While healthier snack alternatives are mounting, he said the products are “certainly not displacing the traditional products”.
“The consumer choice is important, particularly as American consumer tastes transform,” he said.
The snack food sector is not a static category, it’s extremely dynamic, he added. “There are changing consumer tastes and preferences amd on-going new product development (NPD) and new innovations are all designed to meet consumer demand.”
Ensuring the PR doesn’t get ahead of industry…
Dempsey said that tackling public health issues around snacks remains at the forefront of efforts for industry and the SFA.
“The issue of nutrition and obesity and how our industry addresses that remains important, so we don’t allow the PR gain to get ahead of us,” he said.
“Almost all of our manufacturers [SFA members] have launched better-for-you products this year. We’re not trailing behind, but really leading ahead.”
James McCarthy, ex-CEO of the SFA, previously told this site that industry does take obesity seriously. “We want to be part of the solution and not part of the problem,” he said.
Involvement in health legislation
Dempsey said snack makers and the SFA have been heavily focused on The Supplemental Nutrition Assistance Program (SNAP) – also known as food stamps.
SNAP is a public health policy initiative that provides food purchasing assistance with the goal of improving access to healthy food to the US. In August this year, the US Department of Agriculture (USDA) Food and Nutrition Service issued a ‘request for information’ notice to get comment from industry and all interested parties on opportunities to enhance retailer definitions and requirements to improve access to healthy food choices for SNAP participants.
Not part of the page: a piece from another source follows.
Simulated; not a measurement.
{"formula": "KF", "space_group": "Fm-3m", "property": "cell", "units": {"volume": "Å³ per atom", "a": "Å"}, "notes": ["The measured volume is a single paper's, mostly at room temperature, and other papers' can differ from it by 1 or 2%.", "A calculated cell leaves out zero-point and thermal expansion, unless its method names them.", "The starting structure is a measured one from the Crystallography Open Database, with 2 atoms in the primitive cell.", "A method without structure_from relaxed the crystal itself. Its time sums all of its runs on this crystal, with any search of magnetic orders. A method with structure_from starts from that ground state, whose runs its time leaves out, and so does one with relaxed_again_from, which then relaxes the crystal by its own method. Runs on elements and free atoms, which many crystals share, are mostly left out too. Machines differ, so like runs' times can differ severalfold. K-points are counted before symmetry."], "measured": [{"quantity": "volume", "value": 19.11, "conditions": "at an unlisted temperature", "source": "Wyckoff, Crystal Structures, volume 1, 1963; COD 9008652"}, {"quantity": "a", "value": 5.347, "conditions": "at an unlisted temperature", "source": "Wyckoff, Crystal Structures, volume 1, 1963; COD 9008652"}], "calculated": {"learned potentials": [{"method": "MACE-MPA-0 (a learned potential that was trained on PBE), at its own relaxed structure and not DFT's", "program": "UPET 0.3.1; MACE 0.3.16; ASE 3.30", "calculation": "a look by learned potentials", "values": {"volume": 19.93}, "minus_measured": {"volume": 0.82}, "vCPU_hours": 0.13, "longest_run": "The learned potentials MACE-MPA-0, PET-MAD, PET-OMat and PET-OMATPES, relaxation in each (1 atom): 32 s on 4 vCPUs (AMD EPYC)", "time_is_shared_with": ["PET-MAD", "PET-OMATPES", "PET-OMat"]}, {"method": "PET-MAD (a learned potential that was trained on r²SCAN), at its own relaxed structure and not DFT's", "program": "UPET 0.3.1; MACE 0.3.16; ASE 3.30", "calculation": "a look by learned potentials", "values": {"volume": 18.8}, "minus_measured": {"volume": -0.31}, "vCPU_hours": 0.13, "longest_run": "The learned potentials MACE-MPA-0, PET-MAD, PET-OMat and PET-OMATPES, relaxation in each (1 atom): 32 s on 4 vCPUs (AMD EPYC)", "time_is_shared_with": ["PET-OMATPES", "PET-OMat", "MACE-MPA-0"]}, {"method": "PET-OMat (a learned potential that was trained on PBE), at its own relaxed structure and not DFT's", "program": "UPET 0.3.1; MACE 0.3.16; ASE 3.30", "calculation": "a look by learned potentials", "values": {"volume": 19.91}, "minus_measured": {"volume": 0.8}, "vCPU_hours": 0.13, "longest_run": "The learned potentials MACE-MPA-0, PET-MAD, PET-OMat and PET-OMATPES, relaxation in each (1 atom): 32 s on 4 vCPUs (AMD EPYC)", "time_is_shared_with": ["PET-MAD", "PET-OMATPES", "MACE-MPA-0"]}, {"method": "PET-OMATPES (a learned potential that was trained on r²SCAN), at its own relaxed structure and not DFT's", "program": "UPET 0.3.1; MACE 0.3.16; ASE 3.30", "calculation": "a look by learned potentials", "values": {"volume": 18.8}, "minus_measured": {"volume": -0.31}, "vCPU_hours": 0.13, "longest_run": "The learned potentials MACE-MPA-0, PET-MAD, PET-OMat and PET-OMATPES, relaxation in each (1 atom): 32 s on 4 vCPUs (AMD EPYC)", "time_is_shared_with": ["PET-MAD", "PET-OMat", "MACE-MPA-0"]}], "the local density approximation": [{"method": "LDA", "program": "our DFT code", "values": {"volume": 17.2, "a": 5.163}, "minus_measured": {"volume": -1.91, "a": -0.184}, "volume_above_measured_percent": -10.0, "vCPU_hours": 0.0056, "longest_run": "Our DFT code, LDA single point (2 atoms, 6×6×6 k-mesh, spin-polarised): 1 s on 4 vCPUs (Intel Xeon)"}], "GGAs": [{"method": "AM05", "program": "VASP 6.6.1", "values": {"volume": 19.39, "a": 5.373}, "minus_measured": {"volume": 0.28, "a": 0.026}, "volume_above_measured_percent": 1.5}, {"method": "BLYP", "program": "our DFT code", "values": {"volume": 20.35, "a": 5.46}, "minus_measured": {"volume": 1.24, "a": 0.113}, "volume_above_measured_percent": 6.5, "vCPU_hours": 0.0056, "longest_run": "Our DFT code, BLYP single point (2 atoms, 6×6×6 k-mesh, spin-polarised): 1 s on 4 vCPUs (Intel Xeon)"}, {"method": "PBE", "program": "VASP 6.6.1", "values": {"volume": 19.84, "a": 5.414}, "minus_measured": {"volume": 0.73, "a": 0.067}, "volume_above_measured_percent": 3.8}, {"method": "PBE", "program": "our DFT code", "values": {"volume": 19.91, "a": 5.421}, "minus_measured": {"volume": 0.8, "a": 0.074}, "volume_above_measured_percent": 4.2, "vCPU_hours": 0.01, "longest_run": "Our DFT code, PBE relaxation (2 atoms, 6×6×6 k-mesh, 4 steps): 3 s on 4 vCPUs (Intel Xeon)"}, {"method": "PBEsol", "program": "our DFT code", "values": {"volume": 18.69, "a": 5.307}, "minus_measured": {"volume": -0.42, "a": -0.04}, "volume_above_measured_percent": -2.2, "vCPU_hours": 0.0056, "longest_run": "Our DFT code, PBEsol single point (2 atoms, 6×6×6 k-mesh, spin-polarised): 1 s on 4 vCPUs (Intel Xeon)"}, {"method": "PBEsol", "program": "VASP 6.6.1", "values": {"volume": 18.65, "a": 5.304}, "minus_measured": {"volume": -0.46, "a": -0.043}, "volume_above_measured_percent": -2.4}, {"method": "revPBE", "program": "our DFT code", "values": {"volume": 21.41, "a": 5.554}, "minus_measured": {"volume": 2.3, "a": 0.207}, "volume_above_measured_percent": 12.1, "vCPU_hours": 0.0067, "longest_run": "Our DFT code, revPBE relaxation (2 atoms, 6×6×6 k-mesh, 5 steps): 2 s on 4 vCPUs (Intel Xeon)"}, {"method": "RPBE", "program": "our DFT code", "values": {"volume": 21.75, "a": 5.583}, "minus_measured": {"volume": 2.64, "a": 0.236}, "volume_above_measured_percent": 13.8, "vCPU_hours": 0.0067, "longest_run": "Our DFT code, RPBE relaxation (2 atoms, 6×6×6 k-mesh, 5 steps): 2 s on 4 vCPUs (Intel Xeon)"}, {"method": "PBEsol, at 300 K with vibrations, on the crystal relaxed again in that", "program": "Our DFT code; the learned potential PET-OMAD; the learned potential PET-MAD; the learned potential PET-OMat", "relaxed_again_from": "r²SCAN", "calculation": "quasi-harmonic phonons", "notes": ["Learned potentials only chose its wavevectors and screened its stability."], "values": {"volume": 19.37}, "details": {"volume": "and 18.69 without them"}, "minus_measured": {"volume": 0.26}, "vCPU_hours": 0.18, "longest_run": "Our DFT code, PBEsol single point (8 atoms, 60 k-points): 5 s on 4 vCPUs (Intel Xeon)"}], "GGAs with dispersion forces": [{"method": "BEEF-vdW", "program": "VASP 6.6.1", "values": {"volume": 20.72, "a": 5.493}, "minus_measured": {"volume": 1.61, "a": 0.146}, "volume_above_measured_percent": 8.4}, {"method": "optB86b-vdW", "program": "VASP 6.6.1", "values": {"volume": 18.87, "a": 5.324}, "minus_measured": {"volume": -0.24, "a": -0.023}, "volume_above_measured_percent": -1.3}, {"method": "optB88-vdW", "program": "VASP 6.6.1", "values": {"volume": 18.79, "a": 5.317}, "minus_measured": {"volume": -0.32, "a": -0.03}, "volume_above_measured_percent": -1.7}, {"method": "PBE+D3", "program": "our DFT code", "values": {"volume": 19.1, "a": 5.346}, "minus_measured": {"volume": -0.01, "a": -0.001}, "volume_above_measured_percent": -0.1, "vCPU_hours": 0.014, "longest_run": "Our DFT code, PBE+D3 relaxation (2 atoms, 6×6×6 k-mesh, 3 steps): 5 s on 4 vCPUs (Intel Xeon)"}, {"method": "rev-vdW-DF2", "program": "VASP 6.6.1", "values": {"volume": 18.98, "a": 5.335}, "minus_measured": {"volume": -0.13, "a": -0.012}, "volume_above_measured_percent": -0.7}, {"method": "revPBE+D3", "program": "our DFT code", "values": {"volume": 19.79, "a": 5.41}, "minus_measured": {"volume": 0.68, "a": 0.063}, "volume_above_measured_percent": 3.6, "vCPU_hours": 0.0078, "longest_run": "Our DFT code, revPBE+D3 relaxation (2 atoms, 6×6×6 k-mesh, 4 steps): 2 s on 4 vCPUs (Intel Xeon)"}, {"method": "rVV10", "program": "VASP 6.6.1", "values": {"volume": 18.74, "a": 5.312}, "minus_measured": {"volume": -0.37, "a": -0.035}, "volume_above_measured_percent": -1.9}, {"method": "vdW-DF-cx", "program": "VASP 6.6.1", "values": {"volume": 19.16, "a": 5.352}, "minus_measured": {"volume": 0.05, "a": 0.005}, "volume_above_measured_percent": 0.3}, {"method": "vdW-DF2", "program": "VASP 6.6.1", "values": {"volume": 19.61, "a": 5.393}, "minus_measured": {"volume": 0.5, "a": 0.046}, "volume_above_measured_percent": 2.6}, {"method": "vdW-DF3-opt2", "program": "VASP 6.6.1", "values": {"volume": 18.73, "a": 5.311}, "minus_measured": {"volume": -0.38, "a": -0.036}, "volume_above_measured_percent": -2.0}], "meta-GGAs": [{"method": "LAK", "program": "VASP 6.6.1", "values": {"volume": 18.36, "a": 5.276}, "minus_measured": {"volume": -0.75, "a": -0.071}, "volume_above_measured_percent": -3.9}, {"method": "MS2", "program": "VASP 6.6.1", "values": {"volume": 18.94, "a": 5.331}, "minus_measured": {"volume": -0.17, "a": -0.016}, "volume_above_measured_percent": -0.9}, {"method": "revTPSS", "program": "VASP 6.6.1", "values": {"volume": 19.57, "a": 5.39}, "minus_measured": {"volume": 0.46, "a": 0.043}, "volume_above_measured_percent": 2.4}, {"method": "r²SCAN", "program": "our DFT code", "values": {"volume": 18.8, "a": 5.318}, "minus_measured": {"volume": -0.31, "a": -0.029}, "volume_above_measured_percent": -1.6, "vCPU_hours": 0.0067, "longest_run": "Our DFT code, r²SCAN single point (2 atoms, 6×6×6 k-mesh, spin-polarised): 2 s on 4 vCPUs (Intel Xeon 6975P-C)"}, {"method": "r²SCAN", "program": "VASP 6.6.1", "values": {"volume": 18.77, "a": 5.315}, "minus_measured": {"volume": -0.34, "a": -0.032}, "volume_above_measured_percent": -1.8}, {"method": "r²SCAN", "program": "ABINIT 10.8.3", "values": {"volume": 18.93, "a": 5.33}, "minus_measured": {"volume": -0.18, "a": -0.017}, "volume_above_measured_percent": -0.9}, {"method": "r²SCAN+D3", "program": "our DFT code", "values": {"volume": 18.44, "a": 5.284}, "minus_measured": {"volume": -0.67, "a": -0.063}, "volume_above_measured_percent": -3.5, "vCPU_hours": 0.0067, "longest_run": "Our DFT code, r²SCAN+D3 single point (2 atoms, 6×6×6 k-mesh, spin-polarised): 1 s on 4 vCPUs (Intel Xeon)"}, {"method": "r²SCAN+D4", "program": "our DFT code", "values": {"volume": 18.67, "a": 5.306}, "minus_measured": {"volume": -0.44, "a": -0.041}, "volume_above_measured_percent": -2.3, "vCPU_hours": 0.0067, "longest_run": "Our DFT code, r²SCAN+D4 relaxation (2 atoms, 6×6×6 k-mesh, 3 steps): 2 s on 4 vCPUs (Intel Xeon)"}, {"method": "r²SCAN+rVV10", "program": "our DFT code", "values": {"volume": 18.4, "a": 5.28}, "minus_measured": {"volume": -0.71, "a": -0.067}, "volume_above_measured_percent": -3.7, "vCPU_hours": 0.01, "longest_run": "Our DFT code, r²SCAN+rVV10 relaxation (2 atoms, 6×6×6 k-mesh, 5 steps): 4 s on 4 vCPUs (Intel Xeon)"}, {"method": "r²SCAN-L", "program": "VASP 6.6.1", "values": {"volume": 18.7, "a": 5.309}, "minus_measured": {"volume": -0.41, "a": -0.038}, "volume_above_measured_percent": -2.1}, {"method": "SCAN", "program": "VASP 6.6.1", "values": {"volume": 18.45, "a": 5.285}, "minus_measured": {"volume": -0.66, "a": -0.062}, "volume_above_measured_percent": -3.4}, {"method": "r²SCAN, at 300 K with vibrations", "program": "Our DFT code; the learned potential PET-OMAD; the learned potential PET-MAD; the learned potential PET-OMat", "structure_from": "r²SCAN", "calculation": "quasi-harmonic phonons", "notes": ["Learned potentials only chose its wavevectors and screened its stability."], "values": {"volume": 19.4}, "details": {"volume": "and 18.80 without them"}, "minus_measured": {"volume": 0.29}, "vCPU_hours": 0.29, "longest_run": "Our DFT code, r²SCAN single point (8 atoms, 72 k-points): 17 s on 4 vCPUs (Intel Xeon)"}], "hybrid functionals": [{"method": "B3LYP", "program": "our DFT code", "values": {"volume": 19.63, "a": 5.395}, "minus_measured": {"volume": 0.52, "a": 0.048}, "volume_above_measured_percent": 2.7, "vCPU_hours": 0.046, "longest_run": "Our DFT code, B3LYP relaxation (2 atoms, 4×4×4 k-mesh, 3 steps): 5 s on 16 vCPUs (Intel Xeon)"}, {"method": "HSE06", "program": "our DFT code", "values": {"volume": 19.34, "a": 5.369}, "minus_measured": {"volume": 0.23, "a": 0.022}, "volume_above_measured_percent": 1.2, "vCPU_hours": 0.067, "longest_run": "Our DFT code, HSE06 single point with band energies (2 atoms, 5×5×5 k-mesh, bands at 2 k-points): 9 s on 16 vCPUs (Intel Xeon)"}, {"method": "HSE06", "program": "VASP 6.6.1", "values": {"volume": 19.34, "a": 5.368}, "minus_measured": {"volume": 0.23, "a": 0.021}, "volume_above_measured_percent": 1.2}, {"method": "HSE06+D3", "program": "our DFT code", "values": {"volume": 18.26, "a": 5.267}, "minus_measured": {"volume": -0.85, "a": -0.08}, "volume_above_measured_percent": -4.4, "vCPU_hours": 0.051, "longest_run": "Our DFT code, HSE06+D3 relaxation (2 atoms, 5×5×5 k-mesh, 3 steps): 6 s on 16 vCPUs (Intel Xeon)"}, {"method": "HSEsol", "program": "our DFT code", "values": {"volume": 18.44, "a": 5.284}, "minus_measured": {"volume": -0.67, "a": -0.063}, "volume_above_measured_percent": -3.5, "vCPU_hours": 0.041, "longest_run": "Our DFT code, HSEsol relaxation (2 atoms, 4×4×4 k-mesh, 3 steps): 4 s on 16 vCPUs (Intel Xeon)"}, {"method": "PBE0", "program": "our DFT code", "values": {"volume": 19.3, "a": 5.365}, "minus_measured": {"volume": 0.19, "a": 0.018}, "volume_above_measured_percent": 1.0, "vCPU_hours": 0.04, "longest_run": "Our DFT code, PBE0 single point with band energies (2 atoms, 5×5×5 k-mesh, bands at 2 k-points): 4 s on 16 vCPUs (Intel Xeon)"}, {"method": "r²SCAN0", "program": "our DFT code", "values": {"volume": 18.58, "a": 5.297}, "minus_measured": {"volume": -0.53, "a": -0.05}, "volume_above_measured_percent": -2.8, "vCPU_hours": 0.042, "longest_run": "Our DFT code, r²SCAN0 relaxation (2 atoms, 4×4×4 k-mesh, 3 steps): 4 s on 16 vCPUs (Intel Xeon)"}, {"method": "r²SCANh", "program": "our DFT code", "values": {"volume": 18.71, "a": 5.31}, "minus_measured": {"volume": -0.4, "a": -0.037}, "volume_above_measured_percent": -2.1, "vCPU_hours": 0.036, "longest_run": "Our DFT code, r²SCANh relaxation (2 atoms, 4×4×4 k-mesh, 3 steps): 3 s on 16 vCPUs (Intel Xeon)"}], "quantum Monte Carlo and coupled clusters": [{"method": "AFQMC", "program": "Our DFT code; VASP 6.6.1", "structure_from": "r²SCAN", "calculation": "AFQMC on the volume", "qualified_as": {"volume": "in a supercell of 8 atoms, carried to the infinite crystal by the RPA"}, "uncertainty_of_the_calculation": {"volume": 0.24}, "notes": ["Our DFT code calculated the energy by auxiliary-field quantum Monte Carlo (AFQMC) at 17.01, 18.80 and 20.78 Å³ per atom, in a supercell of 8 atoms at one k-point, with a basis made from PBEsol's orbitals. VASP carried it to the infinite crystal by the random-phase approximation (RPA) on Hartree–Fock orbitals."], "values": {"volume": 18.7}, "minus_measured": {"volume": -0.41}}]}, "without_a_value": [{"methods": ["OFR2 in VASP"], "why": "Our set-up doesn't run it."}]}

The SFA opposes a potential change to the definition of ‘staple foods’ in the program. It said a change in definition could result in the program being based on single nutritional values, rather than a total diet approach. In its submitted comment, the SFA wrote: “Currently no clear standard exists in the federal government for defining foods as good or bad, healthy or not healthy. The dietary needs of SNAP recipients are diverse, adding additional complexity.”
The association added that USDA research indicates non-SNAP and SNAP recipients are ‘nearly identical’ in purchasing trends – with SNAP recipients no more likely to consumer soft drinks than higher-income individuals and less likely to consume sweets and salty snacks.
“Time and effort has been put into government affairs issues and consultations so that legislation continues to work for our members,” Dempsey said.
Dealing with legislation is daunting for manufacturers, he said. “The biggest thing is that we need to educate snack manufacturers that these regulations are in place and then on how to adhere to them. It’s almost a two-step process.”